§ Quoted passage
━━━━━━━━━━

The consolidation in the OLAP software industry is profound, with the top five vendors--Microsoft, Hyperion Solutions, Cognos, Business Objects, and MicroStrategy accounting for 76.5 percent of worldwide sales in 2004; the top 10 vendors account for about 95 percent. OLAP Report reckons that about a third of Microsoft's SQL Server sales should really be attributed to OLAP and extract-transform-load (ETL) tools. Hyperion's products, which have been ported to the iSeries, are holding their own against Microsoft so far, but the company has seen a steady drain on revenue and market share since Microsoft entered the market.
IBM Buys Open Source Middleware Supplier Gluecode Software
Having seen the writing on the wall now that the open source JBoss Web application server is J2EE compliant and growing rapidly in popularity and its WebSphere software is overkill for many small and mid-sized businesses, IBM made an interesting move last week when it acquired privately held Gluecode Software, a provider of support for the Apache Geronimo Java application server based in El Segundo, California.

━━━━━━━━━━

§ What is needed
Answer the following from the text on OLAP vendors and Gluecode Software, numbering the answers to match.
1. What percentage of worldwide sales did the top five OLAP vendors account for in 2004?
2. To what have Hyperion's products been ported?
3. For which Java application server does Gluecode Software provide support?

§ Exercise data
━━━━━━━━━━

1.96, "rough_electron_barrier_at_the_opposite_face_eV": 2.69, "k_mesh": [4, 4, 1], "largest_force_eV_per_angstrom": 0.061, "relaxation_settled": true, "thickest_mixed_layer_angstrom": 0.0, "contact_atoms": 45, "contact_atoms_over_3.6_angstrom_from_the_semiconductors": 30, "structure_from_the_learned_potential": {"lattice_angstrom": [[6.212, 5.38, 0.0], [-7.765, 2.69, 0.0], [2.971, -1.733, 36.872]], "species": ["Au", "Au", "Au", "Au", "Au", "Au", "Nb", "Nb", "Nb", "Au", "Au", "Au", "Au", "Au", "Au", "Al", "Al", "Al", "Al", "Al", "Al", "Al", "N", "N", "N", "N", "N", "N", "N", "Al", "Al", "Al", "Al", "Al", "Al", "Al", "N", "N", "N", "N", "N", "N", "N", "Al", "Al", "Al", "Al", "Al", "Al", "Al", "N", "N", "N", "N", "N", "N", "N", "Al", "Al", "Al", "Al", "Al", "Al", "Al", "N", "N", "N", "N", "N", "N", "N", "Al", "Al", "Al", "Al", "Al", "Al", "Al", "N", "N", "N", "N", "N", "N", "N", "Al", "Al", "Al", "Al", "Al", "Al", "Al", "N", "N", "N", "N", "N", "N", "N", "Al", "Al", "Al", "Al", "Al", "Al", "Al", "N", "N", "N", "N", "N", "N", "N", "Al", "Al", "Al", "Al", "Al", "Al", "Al", "N", "N", "N", "N", "N", "N", "N", "Al", "Al", "Al", "Al", "Al", "Al", "Al", "N", "N", "N", "N", "N", "N", "N", "Nb", "Nb", "Nb", "Au", "Au", "Au", "Au", "Au", "Au", "Nb", "Nb", "Nb", "Au", "Au", "Au", "Au", "Au", "Au", "Nb", "Nb", "Nb", "Au", "Au", "Au", "Au", "Au", "Au", "Nb", "Nb", "Nb"], "cartesian_positions_angstrom": [[-5.079, 3.565, -15.385], [2.225, 3.58, -15.364], [-2.503, 2.631, -15.381], [-0.388, 4.382, -15.38], [-0.872, 7.084, -15.367], [4.32, 5.346, -15.363], [-2.979, 5.339, -13.907], [0.122, 1.751, -13.934], [1.672, 6.235, -13.934], [-4.915, 3.455, -12.668], [2.053, 3.404, -12.633], [-2.296, 2.627, -12.659], [-0.407, 4.632, -12.662], [-0.994, 7.312, -12.635], [4.09, 5.252, -12.635], [-0.014, 5.366, -10.293], [3.136, 5.37, -10.294], [-3.109, 5.382, -10.146], [-1.552, 8.053, -10.268], [-1.561, 2.695, -10.245], [-4.665, 2.713, -10.285], [1.565, 2.701, -10.25], [1.56, 6.275, -9.758], [-3.112, 3.593, -9.648], [-6.225, 3.596, -9.672], [-1.536, 0.901, -9.665], [-0.0, 3.573, -9.665], [3.114, 3.591, -9.638], [-1.552, 6.266, -9.649], [1.556, 6.275, -7.78], [-3.108, 3.582, -7.718], [-6.217, 3.588, -7.744], [-1.547, 0.897, -7.741], [0.001, 3.583, -7.741], [3.102, 3.592, -7.713], [-1.546, 6.277, -7.72], [-4.665, 2.68, -7.192], [3.102, 5.39, -7.187], [-1.551, 2.689, -7.174], [1.552, 2.687, -7.172], [0.013, 5.38, -7.19], [-1.552, 8.069, -7.173], [-3.104, 5.38, -7.173], [-4.661, 2.685, -5.268], [-3.104, 5.379, -5.255], [-1.552, 2.688, -5.26], [0.007, 5.379, -5.267], [0.002, 0.001, -5.259], [1.553, 2.688, -5.258], [3.104, 5.386, -5.265], [-6.21, 3.585, -4.689], [3.106, 3.59, -4.692], [-3.109, 3.583, -4.693], [-1.549, 6.274, -4.692], [-1.553, 0.895, -4.689], [-0.001, 3.587, -4.69], [1.553, 6.276, -4.688], [-6.212, 3.586, -2.781], [3.106, 3.586, -2.781], [-3.106, 3.586, -2.781], [-1.553, 6.276, -2.781], [-1.553, 0.897, -2.781], [0.0, 3.586, -2.781], [1.553, 6.276, -2.781], [-4.659, 2.69, -2.193], [-3.106, 5.38, -2.193], [-1.553, 2.69, -2.193], [0.0, 5.38, -2.193], [0.0, 0.0, -2.193], [1.553, 2.69, -2.193], [3.106, 5.38, -2.193], [-4.659, 2.69, -0.294], [-3.106, 5.38, -0.294], [-1.553, 2.69, -0.294], [0.0, 5.38, -0.294], [0.0, 0.0, -0.294], [1.553, 2.69, -0.294], [3.106, 5.38, -0.294], [-6.212, 3.586, 0.294], [3.106, 3.586, 0.294], [-3.106, 3.586, 0.294], [-1.553, 6.276, 0.294], [-1.553, 0.897, 0.294], [0.0, 3.586, 0.294], [1.553,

━━━━━━━━━━

§ Result
1. 76.5 percent.
2. The iSeries.
3. Apache Geronimo.